Today I am going to talk about lying people, as I know there are loads of them, that is one thing I actually am proud of saying I don’t tend to lie I always say the truth, you can ask me anything as I do stand for what I have said, so why should I be sorry if I have said something that made you get hurt, because I do mean things when I say them. Everyone should actually stand for what they have said. The truth always comes out later or sooner.

So the thing is why would people lie when you ask them one thing I mean if I am asking you have you been trash talking me, and you have done it, why not just say yes because you are annoying sometimes, you are a bitch sometimes, or even something else reason you have for talking about me behind my back, but thanks to every trash talk I have had I can say I would be rich as hell, because I know more than you all know, well I tend to know what people have said about me, I am not that blond that I don’t know, and you know what is best you don’t have a clue that I know really.

So I asked one person if she has been talking bad about me, and she said no, trust me I even knew that person has been talking trash about me yet the person denied it, well if I said what that person said to her she would know that others has shown me thing that I wasn’t supposed to see, or never find out, but guess what birds do spell out things, If I trash talk about anyone I make sure the other person never know who I am talking about as I know birds are talking, and yeah I do talk bad about some people, but those people have always been talking bad about me.

Well the huge difference is that if the people would live close to me I would punch them NOONE calls me a whore, that person would get the hardest punch ever, and I know that people don’t think I can hit but that is one thing I am good at, the only good thing by being bullied you learn to hit and fight and I am damn proud of my fights I have had, I have broke someone’s nose bone, I have kicked another person so bad that she broke her leg and had to change school, but they have always started and I have just protected me, so If you have been trash talking me you should probably run as fast as you can if you see me, as I would punch you, more or less I would actually make sure you know what I feel about the things you have told about me and what you have done.

Come on why do people actually bother to talk about me in that way, I mean I have been a whore, even thought I don’t take money for sex, as that is bad, I have not stole any boyfriends as you can’t control anyone else feelings, and how the hell can some people actually have been bother to say I have faked my feelings for Michael, there is one thing I really don’t understand they have totally lied about me, and that makes me think are you so good mate with me that you know what I think as the only person that knows what I think is ME, and no one else.
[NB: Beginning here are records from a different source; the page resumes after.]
# Values estimated by a neural network for materials that may not exist

* Hf32Ba2O66 glass: ML-r²SCAN with HSE06's shift (remark: a learned potential made the glass; this method failed a lab check) estimated Tauc optical gap 5.49 eV
* amorphous Ga17Te66S17: ML-r²SCAN with HSE06's shift (remark: a learned potential made the glass; this method failed a lab check) estimated Tauc optical gap 0.63 eV
* Mg44.5Lu4.4O51.1 glass: ML-r²SCAN with HSE06's shift (remark: a learned potential made the glass; this method failed a lab check) estimated Tauc optical gap 4.30 eV
* Si20.6Al9.4P2.4B2.4O65.1 glass: ML-r²SCAN with HSE06's shift (remark: a learned potential made the glass; this method failed a lab check) estimated Tauc optical gap 6.98 eV
* WGeTeS glass (atomic ratio W:Ge:Te:S = 17:20:5:58): ML-r²SCAN with HSE06's shift (remark: a learned potential made the glass; this method failed a lab check) estimated Tauc optical gap 1.84 eV
* Si20.8Y10La5O64.2 glass: ML-r²SCAN with HSE06's shift (remark: a learned potential made the glass; this method failed a lab check) estimated Tauc optical gap 6.44 eV
* Si–B–Ti–Al–O–N glass (24.5 at.% Si, 9.8 at.% B, 4.1 at.% Ti, 2.4 at.% Al, 26.6 at.% O and 32.6 at.% N): ML-r²SCAN with HSE06's shift (remark: a learned potential made the glass; this method failed a lab check) estimated Tauc optical gap 3.55 eV
* Hf14.2Nb10.4Zr7O68.4 glass: ML-r²SCAN with HSE06's shift (remark: a learned potential made the glass; this method failed a lab check) estimated Tauc optical gap 4.37 eV
* PTeS glass (atomic ratio P:Te:S = 12:74:14): ML-r²SCAN with HSE06's shift (remark: a learned potential made the glass; this method failed a lab check) estimated Tauc optical gap 0.55 eV
* YSbSe glass (atomic ratio Y:Sb:Se = 13:27:60): ML-r²SCAN with HSE06's shift (remark: a learned potential made the glass; this method failed a lab check) estimated Tauc optical gap 1.58 eV
* Al25.3Zn15.7Ca2.6O56.3 glass: ML-r²SCAN with HSE06's shift (remark: a learned potential made the glass; this method failed a lab check) estimated Tauc optical gap 3.93 eV
* SnGeSe glass (atomic ratio Sn:Ge:Se = 18:22:60): ML-r²SCAN with HSE06's shift (remark: a learned potential made the glass; this method failed a lab check) estimated Tauc optical gap 1.25 eV
* amorphous Sb66As11Se23: ML-r²SCAN with HSE06's shift (remark: a learned potential made the glass; this method failed a lab check) estimated Tauc optical gap 0.29 eV
* Si–Al–O–N glass (34.6 at.% Si, 2.2 at.% Al, 44.2 at.% O and 18.9 at.% N): ML-r²SCAN with HSE06's shift (remark: a learned potential made the glass; this method failed a lab check) estimated Tauc optical gap 5.58 eV
* amorphous Sb5Te77Se18: ML-r²SCAN with HSE06's shift (remark: a learned potential made the glass; this method failed a lab check) estimated Tauc optical gap 0.54 eV
* amorphous Zr37Hf36Si27 oxide: ML-r²SCAN with HSE06's shift (remark: a learned potential made the glass; this method failed a lab check) estimated Tauc optical gap 5.43 eV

| Compound | Space group | System | Method | Remark | Result |
|---|---|---|---|---|---|
| ZnAlSbTe | R3m | V on Te's site | ML-DFT-HSE06 | further charges may be stable | ε(0/−1) − Ev 0.41 eV |
| La5Si3 on InAlAs2(110) | - | - | ML-DFT-r2SCAN | - | interfacial energy -1.22 J m-2 |
| CsYbW2O8 | C2/c | - | ML-DFT-r2SCAN | - | enthalpy of formation -2.69 eV atom⁻¹ |
| Cs9In4Sb7 | P-1 | - | ML-r2SCAN+rVV10 | - | shear elastic modulus 6.1 GPa |
| Ir4Mg3Si | I4/mmm | - | ML-DFT-r2SCAN | - | enthalpy of formation -0.55 eV atom⁻¹ |
| a-Si–Zr–O (26.3 at.% Si, 7 at.% Zr and 66.7 at.% O) | - | - | ML-r2SCAN with HSE06's shift | a learned potential made the glass; this method failed a lab check | predicted E_Tauc 6.02 eV |
| AlW gate on a-HfSiO4 | - | - | ML-DFT-r2SCAN | a learned potential made the glass; this method failed a lab check | effective workfunction Φ_eff 3.99 eV |
| HfTa2O7 | P2_12_12_1 | - | ML-DFT-r2SCAN | - | static dielectric constant 32.6 |
| bilayer NaSbO2 | - | - | ML-r2SCAN+rVV10 | this method failed a lab check | work of separation W_sep 0.317 J m-2 |
| GaSb0.4375As0.5625/AlP0.1875As0.8125 heterojunction, coherently strained to (001)-oriented In0.25Ga0.75As | - | - | ML-HSE06 with spin–orbit coupling | this method failed a lab check | valence band offset (GaAs0.5625Sb0.4375 relative to AlAs0.8125P0.1875) 1.05 eV |
| amorphous Nb52Bi31La17 oxide | - | - | ML-DFT-r2SCAN | a learned potential made the glass | static relative permittivity εr 26.1 |
| Pd5CuP | P4/mmm | - | ML-DFT-r2SCAN | - | predicted energy band gap 0.00 eV |
| Sc9Bi5O5 | P4/n | (102) surface | ML-DFT-r2SCAN | - | vacuum work function 3.41 eV |
| TaCoZr amorphous alloy (atomic ratio Ta:Co:Zr = 52:31:17) | - | - | ML-DFT-r2SCAN | a learned potential made the glass | formation energy 0.04 eV atom⁻¹ |
| Fm-3m BaF2(110) on Pm-3m RbHgF3(100) | - | - | ML-r2SCAN+rVV10 | this method failed a lab check | W_sep 0.86 J m-2 |
| Ca2Cr6Pd27Ru | P-42m | - | ML-DFT-r2SCAN | - | enthalpy of formation -0.20 eV atom⁻¹ |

The others just know what I decide to share with them, and I never hide that I am totally in love with Michael I have never done that, I even did one of the hardest thing ever but in the end it was worth it as him and me are so much closer. What I mean all those lies people has been telling about me actually made me closer to some people and some people I am so far as hell from as I don’t trust in them at all, they are only pretending to be my friend to get out something, maybe to destroy something what it is I will never know. But I know one thing and that is that I am happy and there is no way in hell you can make me sad or angry of your damn lies.

So there is one thing I do ask from you who has talked bad about me and that is to confess as that is the best for everyone, I would not get angry at you actually I would get more angry if you say I haven’t talked bad about you and then I find out you have, as that is low not to stand for what you have said and all that.